Gov’t gives high marks for its performance within first 100 days




Information and Media Relations Minister, Mahama Ayariga, has said one of the major achievements of the John Mahama administration within its first 100 days in office is a commitment to solving existing problems while maintaining fiscal discipline.

According to Mr. Ayariga, one of the important things President Mahama’s administration did within the first 100 days was to get the Budget approved by parliament.

He explained on Joy FM Super Morning Show, Tuesday that the approval of the budget is a big step because “the budget is the one, all-encompassing, policy document of any government that states everything that is supposed to be done in education, health…etc.”

He explained that the budget ensures remarkable discipline in implementation of projects.

He stated this fiscal discipline has contributed in part to the labour agitations because of government’s conviction to spend within budgetary allocations. He said some of the problems have arisen because demands of government workers have not been in consonance with the fiscal plans outlined in the budget.

He explained that the issue with the power situation was due the bursting of the West African gas pipeline which supplies the generators with natural gas to power the engines and “failure to invest in the sector according to a disciplined time schedule”.

But he indicated President John Mahama has been working on solving the problem. He explained recent visit by the President to Nigeria to meet with President Goodluck Jonathan and the recent commissioning of the T3 power infrastructure at Takoradi were committed steps by government to solve the electricity problem.

According to the Minister, this administration within the first 100 days has also been able to nominate all its ministers and though the deputy ministers are currently being vetted, the speed with which this was done must be applauded.

“If the Minority NPP has not boycotted Parliament and we have the full complement of the committee members working together, perhaps we’d finished vetting all of them”, he indicated.
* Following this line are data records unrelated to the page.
First-principles data

Within LDA, hexagonal S$_{2}$W (No. 194) (uniaxial strain ∥ [11$\bar{2}$0]: +2%) is found to have an average volume per atom of 17.3 A^3/atom. In the lab, unstrained S2W (P63/mmc) shows a volume of 17.68 Å³/atom (diffraction).

Within PET-OMat-S (machine-learned potential), hexagonal FeGeRh (No. 189) is found to have an average volume per atom of 14.2 A^3/atom.

clinoenstatite (MgO$_{3}$Si) (No. 14) was studied in PET-OMAD-S (machine-learned potential), where its average volume per atom equals 10.5 A^3/atom. Measurements on it find a volume of 10.39 Å³/atom (diffraction).

Within LDA, trigonal CsF$_{6}$RbSn (No. 156) is found to have an average volume per atom of 16.6 A^3/atom.

Within PBE, monoclinic LaLuRb$_{2}$S$_{4}$ (No. 12) is found to have an average volume per atom of 28.8 A^3/atom.

orthorhombic Ag$_{2}$GePbTe$_{4}$ (No. 40) (-0.8% isotropic strain within the (001) plane) was studied in AM05, where its average volume per atom equals 30.5 A^3/atom.

Within r²SCAN, rock-salt SnTe (No. 225) is found to have an average volume per atom of 32.3 A^3/atom. Experiment gives it a volume of 31.55 Å³/atom (diffraction).

RhCo (R-3m) (-1% uniaxial strain along [11-20]) was studied in PBE, where its average volume per atom equals 12.8 A^3/atom.

Y2ScInN4 (I4/mmm) (-1% biaxial strain in the (110) plane) was studied in PET-OMAD-S+D3(BJ) (machine-learned potential), where its average volume per atom equals 12.7 A^3/atom.

Within PBEsol, orthorhombic Ag$_{2}$AlInSe$_{4}$ (No. 40) is found to have an average volume per atom of 25.8 A^3/atom.

trigonal AlBGa$_{4}$N$_{6}$ (No. 156) was studied in MACE-MPA-0 (machine-learned potential), where its average volume per atom equals 10.5 A^3/atom.

Within PET-OMAD-S (machine-learned potential), cubic Si$_{7}$Sn (No. 215) (+0.5% isotropic strain within the (001) plane) is found to have an average volume per atom of 21.7 A^3/atom.

hexagonal CuFeP (No. 189) was studied in SevenNet-l3i5 (machine-learned potential), where its average volume per atom equals 11.9 A^3/atom.

Within PET-OMat-S (machine-learned potential), MgZnPI (P3m1) (+0.8% biaxial strain in the (0001) plane) is found to have an average volume per atom of 29.7 A^3/atom.

cubic CNb$_{2}$ (No. 227) was studied in PBE, where its average volume per atom equals 14.2 A^3/atom.

Within MEAM (force field), bcc Fe (Im-3m) is found to have an average volume per atom of 11.7 A^3/atom. Measurements on it find a volume of 11.73 Å³/atom (diffraction).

According to Mr. Ayariga, even though the Constitution imposes some constraints in terms of appropriately ensuring national representation on any President when constituting his government, the current administration has swiftly represented the country at the ethnic, regional and social-structure levels, and this must be commended.

According to him, President Mahama’s government has the largest number of women appointments, which he said stands at 30%.

Also, for the first time, government has appointed a physically challenged person, a blind person, as a Minister of State, he said.

The Minister lamented the neglect by New Patriotic Party (NPP) Members of Parliament of important constitutional requirements. According to him, this is causing a strain on the “one-sided house”.

He said “Nobody can show that these nominees are either people who are incapable, don’t have any experience in public life, and therefore cannot deliver”.

Furthermore, he stated that it is not possible to bring in a former minister to take up a deputy ministerial position.

The recent appointments of 36 deputy minister nominees have received mixed, but largely unfavourable reactions from the Ghanaian public and some experts.

But the Minister explained, there was the need to constantly bring in new people for them to get the opportunity to rise up the political ladder.

According to the Minister, there is a clear policy direction and infrastructure to implement reforms. He described the appointments of Dr. Stephen Adiyiah , P.V Obeng, E.T Mensah, Alban Bagbin and Cletus Avoka, popularly known as a ‘five wise men’, as a taskforce to ensure that the objectives of reforms in specific areas are implemented.

Challenges in the first 100 days
Mr. Ayariga admitted that one of the challenges of President John Mahama’s administration within this first 100 days, is that they have not been able to convince the NPP to come on board, and also to get them to respect the value of Ghana’s Constitutional bodies.

“Governance is not just a one-sided event. We need to work together”, he said.

According to him, one clear indication and direction of President John Mahama is to unite this country around a common vision, but the NPP’s posture towards government is making the realization of this objective a big challenge.


Touching on the state visit of Iranian President, the Minister said Dr. Ahmadinejad is currently head of the Non-Aligned Movement (NAM), which Ghana is a founding member. But importantly, the Iranian community has investments in the health and education sectors here in Ghana.

“This is a country that neither looks East nor West but looks forward, so we relate with everybody”, he said. He explained that Ghana pursues a non-aligned foreign policy, so though we may not endorse what actions of a country, Ghana relates with nation.

He confirmed that the Iranian President will hold bilateral talks with the President Mahama, but will visit the Ismlamic University in North Legon and later cut sod for a number of Iranian infrastructures.